## WORK REQUIRED
In the microchannel heat transfer text, explain what the slip boundary condition of eq. (5.195) is used for in the uniform temperature case.
━━━━━ QUOTED PASSAGE
Convective heat transfer for steady state, laminar, hydrodynamically developed flow and developing temperature profile in microchannels with both uniform temperature and uniform heat flux boundary conditions were solved by Tunc and Bayazitoglu (2001, 2002) using the integral transform technique that is presented below.

## Uniform Temperature

The energy equation assuming fully developed flow, including viscous dissipation and neglecting axial conduction, is the same as eq. (5.215). The boundary and inlet conditions for constant wall temperature are:

 T = Ts at r = ro (1)
 $\frac{\partial T}{\partial r}=0\text{ at }r=0$ (1)
 T = T0 at x = 0 (1)

The fully developed velocity profile with slip boundary condition given by eq. (5.214) is used. The slip boundary condition given by eq. (5.195) is also used to express the wall temperature jump. The following non-dimensional variables are introduced: for temperature (θ), radial coordinate (r+), axial coordinate (x+), and velocity (u+):

 $\theta =\frac{T-{{T}_{s}}}{{{T}_{0}}-{{T}_{s}}},\text{ }{{r}^{+}}=\frac{r}{{{r}_{o}}},\text{ }{{x}^{+}}=\frac{x}{L},\text{ }{{u}^{+}}=\frac{u}{{{u}_{m}}}$ (1)

The non-dimensional energy equation and boundary conditions are obtained through use of the above variables:

 $\frac{\text{Gz}\left( 1-{{r}^{+}}^{2}+4\text{Kn} \right)}{2\left( 1+8\text{Kn} \right)}\frac{\partial \theta }{\partial {{x}^{+}}}=\frac{1}{{{r}^{+}}}\frac{\partial }{\partial {{r}^{+}}}\left( {{r}^{+}}\frac{\partial \theta }{\partial {{r}^{+}}} \right)+\frac{16\text{Br}}{{{\left( 1+8\text{Kn} \right)}^{2}}}{{r}^{+}}^{2}$ (1)
 θ = 0 at r + = 1 (1)
 $\frac{\partial \theta }{\partial {{r}^{+}}}=0\text{ at }{{r}^{+}}=0$ (1)
 θ = 1 at x + = 0 (1)

where the Graetz number (Gz) and the Brinkman number (Br) are defined as:

 $\text{Gz}=\frac{\text{RePr}D}{L}\text{ and Br}=\frac{\mu u_{m}^{2}}{k\Delta T}$ (1)

where ΔT is the difference between the temperature of the fluid at the wall, Ts, and at the tube entrance, T0, i.e. ΔT = T0Ts.
━━━━━━━━━━
━━━━━ EXTRACTED ENTRIES
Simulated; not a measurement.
{"formula": "C6H4BF3O2", "space_group": "P-1", "property": "effective masses", "method": {"name": "r²SCAN+rVV10 without spin–orbit coupling or phonons, as the bare bands' conductivity masses, averaged over each edge's carriers at 300 K", "program": "The DFT code and BoltzTraP2 26.3.1", "known_error": "We have no test on crystals of molecules, whose masses depend strongly on the functional, and whose real carriers often hop as small polarons."}, "notes": ["A carrier's mass is the harmonic mean over directions.", "The distance to the next band is the least at one k-point, among the states within 0.1 eV of the edge.", "Values are capped at 50 mₑ. A heavier mass is only rough, and the interpolation's noise can make it far too light.", "Coordinates of k are in the reciprocal axes of the conventional cell.", "The remaining notes are on the crystal's structure and ground state.", "In a crystal of molecules, the gap in r²SCAN+rVV10 was typically 35 to 45% narrower than by G₀W₀ in our tests."], "structure": {"cell": {"a": 4.294, "b": 4.957, "c": 15.086, "alpha": 95.73, "beta": 91.25, "gamma": 94.22}, "sites": [["C", "2i", 0.106, 0.4052, 0.2446], ["C", "2i", 0.1246, 0.6421, 0.3905], ["C", "2i", 0.0869, 0.1828, 0.6362], ["C", "2i", 0.1026, 0.4222, 0.7863], ["C", "2i", 0.2221, 0.4344, 0.3317], ["C", "2i", 0.1954, 0.2157, 0.7241], ["H", "2i", 0.1606, 0.0237, 0.5886], ["H", "2i", 0.2398, 0.8542, 0.9146], ["H", "2i", 0.3603, 0.0791, 0.7459], ["H", "2i", 0.4754, 0.2576, 0.9691], ["B", "2i", 0.2411, 0.4477, 0.8837], ["O", "2i", 0.2712, 0.6837, 0.9397], ["O", "2i", 0.3495, 0.22, 0.9133], ["F", "2i", 0.2135, 0.2055, 0.1891], ["F", "2i", 0.2471, 0.672, 0.4735], ["F", "2i", 0.4323, 0.2715, 0.3582]], "relaxed_in": "r²SCAN+rVV10", "starting_structure": "a measured one from the Crystallography Open Database"}, "values": {"electron_mass_mₑ": 2.3, "electron_masses_by_direction_mₑ": {"at 15° from [1−10]": 1.8, "at 9° from [110]": 2.2, "at 16° from the normal to the ab plane": 3.5}, "electron_density_of_states_mass_mₑ": 2.2, "effective_density_of_conduction_states_at_300_K_per_cm3": 8.1e+19, "conduction_bottom_at": "zone-boundary point k = (0, 0.5, 0)", "distance_to_the_next_conduction_band_eV": 0.0, "hole_mass_mₑ": 2.3, "hole_masses_by_direction_mₑ": {"at 4° from the normal to the bc plane": 0.99, "at 3° from b": 3.6, "normal to the ab plane": "over 50"}, "hole_density_of_states_mass_mₑ": 4.2, "effective_density_of_valence_states_at_300_K_per_cm3": 2.2e+20, "valence_top_at": "zone-boundary point k = (0.5, −0.5, 0.5)", "distance_to_the_next_valence_band_eV": 0.0}, "ground_state": {"method": "r²SCAN+rVV10", "program": "dft", "energy_above_hull_meV_per_atom": 377, "magnetic_order": "none"}, "notes_on_the_results": {"notes": ["Holes, whose edge lies at the zone-boundary point k = (0.5, −0.5, 0.5): 0.99 mₑ at 4° from the normal to the bc plane, 3.61 at 3° from b and 260 normal to the ab plane, with a harmonic mean of 2.33. Their density-of-states mass, with all bands and valleys, is 4.23 mₑ. At the edge's own wavevector, the next band lies 0.01 eV lower. Among the states within 0.1 eV of the edge, that vertical distance falls to zero.", "The remaining notes are on the crystal's structure and ground state.", "Its volume ends 6% smaller than in the measured structure from which it began. The calculation leaves out thermal and zero-point expansion.", "Another structure of this formula, in space group P2_1/c, made of separate C₆H₄BO₂F₃ molecules whose atoms are bonded differently, lies 24 meV per atom below the crystal."]}, "run_times": {"this_property": ["r²SCAN+rVV10 single point with band energies, 5 runs (32 atoms, 32 k-points): from 13 s (bands at 86 k-points) to 18 s (bands at 293 k-points) on 16 vCPUs (AMD EPYC), summing to 81 s.", "BoltzTraP2, band interpolation and Boltzmann transport (32 atoms, 4 bands, 601 irreducible k-points): 5 s on 4 vCPUs (AMD EPYC).", "Together these used 22 vCPU-minutes."]}}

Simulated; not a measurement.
{"formula": "MgIr5", "space_group": "R32", "property": "optical response and colour of a metal", "method": {"name": "r²SCAN", "program": "dft", "known_error": "In our tests on 21 metals, its reflectance near 633 nm missed the measured one by 4 percentage points in the median, but by 19 to 28 in copper, TiN and AuAl₂, and in an earlier test by 38 in VN."}, "notes": ["The spectrum is that of independent particles, without local fields or spin–orbit coupling. The free electrons' damping isn't calculated, but taken as 0.1 eV. The transitions between bands are smeared by 0.1 eV, and their lifetimes, which would smooth peaks and dips, are left out.", "A reflectance is a flat surface's at normal incidence, and the colour is that of its mirror reflection in daylight. They and ε are means over polarisations. The film is free-standing and has that mean ε, and the sunlight is AM1.5G. The sphere is far smaller than the wavelength, and a value for a range is a mean over photon energy.", "The lowest plasmon is taken as the first energy at which ε₁ rises through zero with an ε₂ under 2, or under 5 if that zero is sharp."], "structure": {"cell": {"a": 4.76, "c": 13.159}, "sites": [["Mg", "3a", 0, 0, 0], ["Ir", "6c", 0, 0, 0.329], ["Ir", "9e", 0.3314, 0, 0.5]], "relaxed_in": "r²SCAN", "starting_structure": "a calculated one from the Alexandria database"}, "values": {"unscreened_plasma_energy_of_free_electrons_eV": 3.4, "least_unscreened_plasma_energy_over_polarisations_eV": 3.06, "polarisation_of_plasmon_and_onset": "along c", "lowest_plasmon_eV": null, "interband_onset_eV": null, "reflectance_percent": {"450 nm": 64, "550 nm": 64, "633 nm": 63, "650 nm": 64}, "permittivity_at_633_nm": {"ε1": -3.1, "ε2": 34}, "interband_ε2": {"0.5 eV": 153, "0.75 eV": 100, "1 eV": 65, "1.25 eV": 50, "1.5 eV": 48, "2 eV": 34, "3 eV": 23, "5 eV": 7.4}, "plasmonic_quality_−ε1/ε2_at_633_nm": 0.09, "colour_CIELAB": {"L*": 84, "a*": -1, "b*": 0, "C*": 1}, "sunlight_absorbed_by_an_opaque_piece_percent": 31, "daylight_through_a_10_nm_film_percent": 12, "width_of_hyperbolic_range_eV": 0.0, "absorption_of_a_small_sphere_in_water_um2_per_um3": {"400 to 700 nm": 8.9, "700 to 1350 nm": 3.0}, "mean_interband_ε2_from_800_to_2500_nm": 76}, "ground_state": {"method": "r²SCAN", "program": "dft", "energy_above_hull_meV_per_atom": 95, "magnetic_order": "none"}, "notes_on_the_results": {"notes": ["The free electrons' plasma energy is 3.40 eV (3.1 across c and 4.0 along c). The plasmon is given for light polarised along c, where the crystal conducts best. That polarisation's ε₁ first rises through zero at 1.28 eV, but with an ε₂ of 54 that is too damped to count as a plasmon. That polarisation has no plasmon up to 24 eV.", "For light polarised along c, the ε₂ of the transitions between bands is already over 1 at 0.3 eV, the lowest energy that is looked at, so no onset is given.", "At 633 nm, depending on the polarisation, it reflects 63% across c and 65% along c, a contrast of 3 points by the unrounded values.", "The absorption of a small sphere of it in water has no strong, clear peak between 0.5 and 5 eV, but rises to 64 μm² per μm³ by 5 eV. The sphere's plasmon needs ε₁ near −3.5 and a small ε₂.", "From 1.28 eV to 1.38 eV, ε₁ is negative for one polarisation and positive for another. But to count as hyperbolic it has to be larger in size than ε₂ in both, and no such range is 0.05 eV wide. Within that stretch it comes nearest at 1.32 eV, where ε is −12 + 46i across c and 1.5 + 56i along c."]}, "run_times": {"this_property": ["r²SCAN single point with independent-particle optics (6 atoms, 9×9×9 k-mesh, 102 bands, k·p interpolation between the k-points): 2.0 min on 4 vCPUs (Intel Xeon)."]}}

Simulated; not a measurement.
{"formula": "PdTe2", "space_group": "Cmce", "property": "surface energy and work function", "of": {"face": "(1 1 0)", "termination": "Te, with Pd at 1.14 Å beneath it as cut"}, "method": {"name": "r²SCAN+rVV10 on a slab", "program": "dft", "known_error": "In our r²SCAN tests, work functions were 0.2 eV too low on average and up to 0.7 (37 faces of 16 crystals), and five elements' mean surface energies within 21% of measurement; compounds' are untested."}, "notes": ["The surface stress is rough: in our test on one face of a metal, it went from 0.8 to 1.9 N/m with the mesh and the thickness.", "Layers, chains or molecules can stay where the learned potential left them, with forces under the limit, so the outer atoms' moves are unsure.", "The cut isn't flat, but goes round some atoms.", "The cut breaks 9.0 Pd–Te (2.72 Å) bonds per nm², for the two new faces together.", "The slab is bare and stoichiometric. A learned potential (PET-OMat) chose its cut and starting positions, from which r²SCAN+rVV10 relaxed it, with its middle held. A reconstruction may have been missed, and no other thickness was tried.", "The values leave out spin–orbit coupling."], "structure": {"cell": {"a": 4.021, "b": 6.96, "c": 11.028}, "sites": [["Pd", "4a", 0, 0, 0], ["Te", "8f", 0, 0.1714, 0.3744]], "relaxed_in": "r²SCAN+rVV10", "starting_structure": "a calculated one from the Alexandria database", "slab": {"atoms": 30, "thickness_A": 17.4, "surface_cell": {"a": 4.02, "b": 11.03, "gamma": 90.0}}}, "values": {"surface_energy_J_per_m2": 0.66, "work_function_eV": 4.83, "tensile_surface_stress_averaged_over_directions_N_per_m": 0.6, "outer_atoms_move_out_from_slab_middle_A": {"Te": -0.29}}, "ground_state": {"method": "r²SCAN+rVV10", "program": "dft", "energy_above_hull_meV_per_atom": 37, "magnetic_order": "none"}, "notes_on_the_results": {"notes": ["The remaining notes are on the crystal's structure and ground state.", "The crystal lies 37 meV per atom above another structure of this formula, a measured one (COD 2004955) in space group P-3m1."]}, "run_times": {"this_property": ["The learned potential PET-OMat, first guess at the structure, which DFT may not use (6 atoms): 8 s on 4 vCPUs (AMD EPYC).", "The learned potential PET-OMat, screening and relaxations of candidate slabs, 3 runs (at most 112 atoms): from 42 s (1 face) to 3.5 min (14 faces) on 16 vCPUs (AMD EPYC), summing to 5.2 min.", "r²SCAN+rVV10 relaxation in a fixed cell, 3 runs (cell with vacuum): from 8 s (6 atoms, 81 k-points, 4 steps) to 2.9 min (30 atoms, 36 k-points, 7 steps) on 16 vCPUs, summing to 4.1 min.", "r²SCAN+rVV10 single point (6 atoms, 196 k-points, cell with vacuum): 30 s on 4 vCPUs (Intel Xeon).", "r²SCAN+rVV10 single point, 5 runs: from 8 s (6 atoms, 1,176 k-points) to 2.3 min (30 atoms, 70 k-points, cell with vacuum) on 16 vCPUs, summing to 4.3 min.", "Together these used 3.7 vCPU-hours.", "These runs were for 3 cuts of its faces together."]}}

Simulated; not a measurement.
{"formula": "N2O4", "space_group": "P2_1/c", "property": "band gap", "method": {"name": "HSE06, without phonons or spin–orbit coupling, but for the values that name the coupling", "program": "dft", "known_error": "In our tests on crystals of molecules or rare-gas atoms, HSE06's gap was 2 to 4.6 eV narrower than our G₀W₀'s and 3.8 narrower than one measured band gap, though 0.3 above one edge of absorption."}, "notes": ["HSE06's band edges were sought on its k-mesh, at points where the ground state's bands lie at or near their edges, and where its own levels pointed to a narrower gap. So a place that symmetry doesn't fix is usually taken from those bands, and is only rough.", "Coordinates of k are in the reciprocal axes of the conventional cell."], "values": {"band_gap_eV": 4.21, "gap_type": "indirect", "valence_top_at": "zone-boundary point k = (0.5, 0, 0)", "conduction_bottom_at": "zone-boundary point k = (0, 0.5, 0.5)", "least_direct_gap_eV": 4.28, "least_direct_gap_at": "near k = (0.5, 0.25, 0)", "band_gap_with_spin_orbit_eV": 4.21}, "structure": {"cell": {"a": 5.824, "b": 4.578, "c": 6.292, "beta": 119.32}, "sites": [["N", "4e", 0.1628, 0.0058, 0.0187], ["O", "4e", 0.2031, 0.687, 0.4151], ["O", "4e", 0.2894, 0.2034, 0.142]], "relaxed_in": "r²SCAN+rVV10", "starting_structure": "a calculated one from the Materials Project"}, "ground_state": {"method": "r²SCAN+rVV10", "program": "dft", "energy_above_hull_meV_per_atom": 0, "band_gap_eV": 2.94, "magnetic_order": "none"}, "notes_on_the_results": {"notes": ["Spin–orbit coupling doesn't change the gap in r²SCAN on this structure, and so is taken not to change HSE06's."]}, "run_times": {"this_property": ["HSE06 single point (12 atoms, 64 k-points): 13 s on 16 vCPUs (AMD EPYC).", "r²SCAN single point, 2 runs (12 atoms): 4 s (64 k-points) and 9 s (240 k-points) on 4 vCPUs (Intel Xeon 6975P-C).", "r²SCAN single point with band energies (12 atoms, 64 k-points, bands at 153 k-points): 5 s on 16 vCPUs (AMD EPYC).", "r²SCAN single point with band energies, 2 runs (12 atoms, 64 k-points): 8 s (bands at 53 k-points) and 13 s (bands at 49 k-points) on 4 vCPUs.", "r²SCAN+SOC single point with band energies (12 atoms, 64 k-points, with a search for the band edges over many further k-points): 8 s on 16 vCPUs (AMD EPYC).", "Together these used 9.2 vCPU-minutes.", "Of these, the runs added for a study of the band edges with spin–orbit coupling (methods run: r²SCAN, r²SCAN+SOC) used 5.7 vCPU-minutes.", "A calculation may also rest on runs that weren't added for it."]}}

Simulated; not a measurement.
{"formula": "YFe12B6", "space_group": "R-3m", "property": "electric field gradients and quadrupole couplings", "method": {"name": "r²SCAN", "program": "dft", "known_error": "In our tests on 74 crystals, none a known magnet or with a U, 83 quadrupole couplings lay typically 10% from the measured ones, but small ones can be far off, and in four salts with nearly degenerate d orbitals Fe's Mössbauer splittings were mostly 1.6 to 3 times too large."}, "notes": ["The gradients are for atoms at rest. Vzz is the tensor's principal value of largest size. A coupling is the size of eQVzz/h, for the isotope's tabulated quadrupole moment Q (Stone, IAEA, INDC(NDS)-0833, 2021). A site's number counts its element's sites in the structure's order.", "The gradients are those of the magnetic state, whose order, uneven filling of the orbitals or slight distortion can give a site a gradient or an asymmetry that the structure's symmetry forbids. Where it makes a site's atoms differ, the largest is given. An NQR line leaves out the hyperfine field of that order, which would split it.", "The remaining notes are on the crystal's structure and ground state.", "r²SCAN puts the magnetic metals Cr, Fe and Co too low in energy beside many of their compounds, so one that has been made can seem unstable, most of all where that element is among its competing phases.", "r²SCAN can give a metal moments that are too large, or that the real one lacks, and can choose the wrong order."], "caution": "Some of these results are doubtful; see the notes after them.", "values": {"sites": {"Y": {"Vzz_1e21_V_per_m2": -6.04, "asymmetry": 0.0}, "Fe1": {"Vzz_1e21_V_per_m2": 3.94, "asymmetry": 0.31}, "Fe2": {"Vzz_1e21_V_per_m2": 1.79, "asymmetry": 0.67}, "B": {"Vzz_1e21_V_per_m2": 0.94, "asymmetry": 0.52, "Vzz_axis": "at 71° to its shortest bond (to Fe)", "isotope": "11B", "quadrupole_coupling_size_MHz": 0.925, "highest_NQR_line_MHz": 0.483}}}, "structure": {"cell": {"a": 9.622, "c": 7.418}, "sites": [["Y", "3a", 0, 0, 0], ["Fe", "18g", 0.3749, 0, 0.5], ["Fe", "18h", 0.0892, 0.9108, 0.3593], ["B", "18h", 0.1548, 0.8452, 0.6083]], "relaxed_in": "r²SCAN", "starting_structure": "a calculated one from the Alexandria database"}, "ground_state": {"method": "r²SCAN", "program": "dft", "energy_above_hull_meV_per_atom": 73, "magnetic_order": "ferromagnetic"}, "notes_on_the_results": {"notes": ["By Löwdin's projections, B's p orbital along the axis of Vzz holds 0.93 electrons, and the two across it 1.00 each on average. These counts move charge from anions to cations, so they compare only between sites with like neighbours, and to about 0.03 electron. In our tests an imbalance of under 0.2 electron followed the gradient poorly.", "At Y, Fe1 and Fe2, a coarser mesh of k-points may change the gradient by up to a quarter, or by 0.04 × 10²¹ V/m² where it is small."]}, "run_times": {"this_property": ["r²SCAN single point with electric field gradients, 2 runs (19 atoms, spin-polarised): 69 s (400 k-points) and 2.3 min (11×11×11 k-mesh) on 16 vCPUs (Intel Xeon).", "r²SCAN single point (19 atoms, 400 k-points, spin-polarised): 91 s on 16 vCPUs (Intel Xeon).", "Together these used 79 vCPU-minutes."]}}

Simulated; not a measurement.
{"formula": "NiF3", "space_group": "R-3", "property": "orbital make-up of the electronic states", "method": {"name": "r²SCAN+U (U = 2.4 eV on Ni), with Löwdin's projections of the states", "program": "our DFT code", "known_error": "In our tests on eleven compounds of Cr to Ni, VASP's U, which acts on other orbitals than our DFT code's, gave the d states 1 to 9 points more of the valence edge, in one made the lowest empty state another band's, and moved the d states' centre up by up to 0.4 eV and the anion's p down by up to 0.6 in the five where those were compared, while another choice of orbitals often changes a share by 10 to 60% of itself."}, "notes": ["Our DFT code projects the states on free atoms' orbitals, made orthogonal by Löwdin's method, and our own script averages over energy, so counts and shares are approximate.", "A shell's centre is the mean energy of the middle 80% of its filled states, over all its element's atoms, and its marks are the means around their 10% and 90% points. Its count includes its share of the bonds, so a formally empty shell has one too.", "What a shell has below the lowest energy that is counted, as in the 2s bands of N, O and F, is left out, so its count can be short.", "Energies are from the valence-band top, and states are counted down to −12 eV. A shell may have gaps between its marks, so its centre is a mean and needn't be a level. Weight in a distant band can pull a mark far out, and the centre too.", "The U lowers the filled states of the shell that it acts on and raises the empty ones, so these figures depend on its size.", "The shares of the highest filled and the lowest empty state are means over any states that are degenerate with them. Those within 0.3 eV can differ, since a flatter band nearby can outweigh that state.", "The rest of the states lies in shells that aren't named, such as most elements' outer s, or in no orbital, as between the atoms. Most metals' empty p shells aren't projected on, so their neighbours' counts and shares take in part of that weight.", "The remaining notes are on the crystal's structure and ground state.", "In our tests on five chlorides and bromides, the gap in r²SCAN with a U was up to 1.5 eV too narrow. We have tested no fluoride, whose gap may be several eV too narrow.", "r²SCAN+U can choose the wrong magnetic order, or give one to a crystal that really has none."], "values": {"filled_shells": {"Ni 3d": {"electrons_per_atom": 7.9, "centre_eV": -2.87, "lower_mark_eV": -5.5, "upper_mark_eV": -0.3}, "F 2p": {"electrons_per_atom": 5.6, "centre_eV": -2.67, "lower_mark_eV": -5.4, "upper_mark_eV": -0.8}}, "shares_within_0.3_eV_of_the_valence_band_top_percent": {"Ni 3d": 55, "F 2p": 44, "the rest": 1}, "shares_within_0.3_eV_of_the_conduction_band_bottom_percent": {"Ni 3d": 53, "F 2p": 44, "the rest": 3}, "shares_of_the_highest_filled_state_percent": {"Ni 3d": 54, "F 2p": 45}, "shares_of_the_lowest_empty_state_percent": {"Ni 3d": 54, "F 2p": 42, "the rest": 5}, "other_spins_edge_below_the_valence_band_top_eV": 0.1, "other_spins_edge_above_the_conduction_band_bottom_eV": 0.57, "top_and_bottom_have_opposite_spins": true}, "structure": {"cell": {"a": 4.778, "c": 13.001}, "sites": [["Ni", "3a", 0, 0, 0], ["Ni", "3b", 0, 0, 0.5], ["F", "18f", 0.0212, 0.3687, 0.2462]], "relaxed_in": "r²SCAN+U (U = 2.4 eV on Ni)", "starting_structure": "a calculated one from the Materials Project"}, "ground_state": {"method": "r²SCAN+U", "program": "our DFT code", "energy_above_hull_meV_per_atom": 0, "magnetic_order": "ferromagnetic"}, "run_times": {"this_property": ["Our DFT code, r²SCAN+U single point with density of states (8 atoms, 7×7×7 k-mesh, 14×14×14 k-mesh for the density of states, spin-polarised): 25 s on 16 vCPUs (AMD EPYC)."]}}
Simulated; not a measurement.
{"formula": "Ag8ZnAl4", "space_group": "C2/m", "property": "Bader charges", "method": {"name": "r²SCAN, with Bader's analysis of the density", "program": "our DFT code", "known_error": "In our tests on over 100 crystals, our DFT code's and VASP's mean charges of an element differed by 0.01 e in the median, and by about 0.3 e at most, in perchlorates, where our DFT code's match a calculation with all the electrons."}, "notes": ["Sites are numbered by element in the order of the structure's list, and are given only where an element's atoms differ by 0.05 e or more.", "A Bader charge is not an oxidation state: in a salt it's usually smaller, and in an alloy it also counts how the atoms share the space.", "Our own script averages the atoms' charges, and gives any maximum of the density on a bond between two like atoms of a non-metal or metalloid to those atoms.", "Electrons between the atoms, as in an electride, count as an atom's unless the density has a maximum there."], "structure": {"cell": {"a": 9.034, "b": 3.993, "c": 11.753, "beta": 93.45}, "sites": [["Ag", "4i", 0.0659, 0, 0.7742], ["Ag", "4i", 0.2411, 0, 0.3119], ["Ag", "4i", 0.3113, 0, 0.0738], ["Ag", "4i", 0.4502, 0, 0.6109], ["Zn", "2a", 0, 0, 0], ["Al", "4i", 0.1497, 0, 0.542], ["Al", "4i", 0.3794, 0, 0.8445]], "relaxed_in": "r²SCAN", "starting_structure": "a calculated one from the Alexandria database"}, "values": {"mean_charges_e": {"Ag": -0.5, "Zn": 0.1, "Al": 0.97}, "charges_of_unlike_sites_e": {"Ag1": -0.44, "Ag2": -0.47, "Ag3": -0.46, "Ag4": -0.61, "Al1": 0.91, "Al2": 1.02}, "mean_basin_volumes_Å3": {"Ag": 18.7, "Zn": 14.4, "Al": 11.8}}, "ground_state": {"method": "r²SCAN", "program": "our DFT code", "energy_above_hull_meV_per_atom": 29, "magnetic_order": "none"}, "run_times": {"this_property": ["Our DFT code, r²SCAN single point with Bader charges (13 atoms, 432 k-points): 19 s on 16 vCPUs (AMD EPYC)."]}}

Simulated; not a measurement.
{"formula": "BaCuB2O5", "space_group": "C2", "property": "band gap and magnetic moments under pressure", "method": {"name": "r²SCAN, from cells of slightly less and more volume with the shape and atoms relaxed, at 0 K", "program": "dft", "known_error": "In our tests of r²SCAN on nine mostly stiff crystals without moments, the gap's dE/d ln V was on average 1.0 eV from the measured one and its dE/dP 7 meV per GPa, though a soft crystal's error per GPa can be many times that, and those tests say nothing of a magnet's slopes."}, "notes": ["The remaining notes are on the crystal's structure and ground state.", "r²SCAN can choose the wrong magnetic order, or give one to a crystal that really has none."], "caution": "Some of these results are doubtful; see the notes after them.", "structure": {"cell": {"a": 6.471, "b": 9.158, "c": 4.019, "beta": 96.2}, "sites": [["Ba", "2a", 0, 0, 0], ["Cu", "2b", 0, 0.5893, 0.5], ["B", "4c", 0.1796, 0.3042, 0.4052], ["O", "2b", 0, 0.2341, 0.5], ["O", "4c", 0.1865, 0.7243, 0.7557], ["O", "4c", 0.2157, 0.4481, 0.4711]], "relaxed_in": "r²SCAN", "starting_structure": "a measured one from the Crystallography Open Database"}, "values": {"gap_slope_with_pressure_meV_per_GPa": 7.8, "gap_slope_with_log_volume_eV": -0.44, "least_direct_gap_slope_with_log_volume_eV": -0.04, "log_moment_slope_with_log_volume": 0.07, "hydrostatic_bulk_modulus_GPa": 55.6}, "ground_state": {"method": "r²SCAN", "program": "dft", "energy_above_hull_meV_per_atom": 23, "band_gap_eV": 1.59, "magnetic_order": "ferromagnetic", "kind_of_order_is_decided_in_this_method": false}, "notes_on_the_results": {"notes": ["With 2% less and more volume (steps of 0.02 in ln V), and the shape and atoms relaxed, in the same magnetic order, the pressure changes by +1.15 and −1.07 GPa, which is a bulk modulus of 55.6 GPa. Each 1% of volume changes a by 0.04%, b by 0.16% and c by 0.80%, and the angles too.", "The r²SCAN gap changes by +9 meV when squeezed and by −9 meV when stretched, so dE/d ln V is −0.44 eV and dE/dP is 7.8 meV per GPa.", "The least direct gap changes by +1 meV when squeezed and by −1 meV when stretched, so its dE/d ln V is −0.04 eV and its dE/dP is 0.6 meV per GPa.", "The integral of the spin density's size, which is 0.12 μB per atom, changes by −0.14% when squeezed and by +0.14% when stretched, so d ln m/d ln V is 0.07. The net moment doesn't change.", "A slope of under 1 eV in the volume is within the method's error, so even its sign is unsure.", "The remaining notes are on the crystal's structure and ground state.", "The magnetic order is undecided, since the lowest states are too close to rank with confidence.", "The gap depends on the order: in r²SCAN and on the same k-points, another state, with opposed spins and no net moment, has a gap that is 0.06 eV wider.", "Without a U, the gap in r²SCAN of a compound with moments on an open d shell can be several times too narrow."]}, "run_times": {"this_property": ["r²SCAN relaxation in a fixed cell, 7 runs (9 atoms, 324 k-points, spin-polarised): from 16 s (1 step) to 42 s (5 steps) on 16 vCPUs (AMD EPYC), summing to 3.4 min.", "r²SCAN single point with band energies, 3 runs (9 atoms, 324 k-points, spin-polarised): from 18 s to 27 s (both of those: bands at 93 k-points) on 16 vCPUs (AMD EPYC), summing to 65 s.", "Together these used 72 vCPU-minutes."]}}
━━━━━━━━━━
## ANSWER TO THE PROBLEM
It is used to express the temperature jump at the wall. This comes in addition to the fully developed velocity profile with slip from eq. (5.214).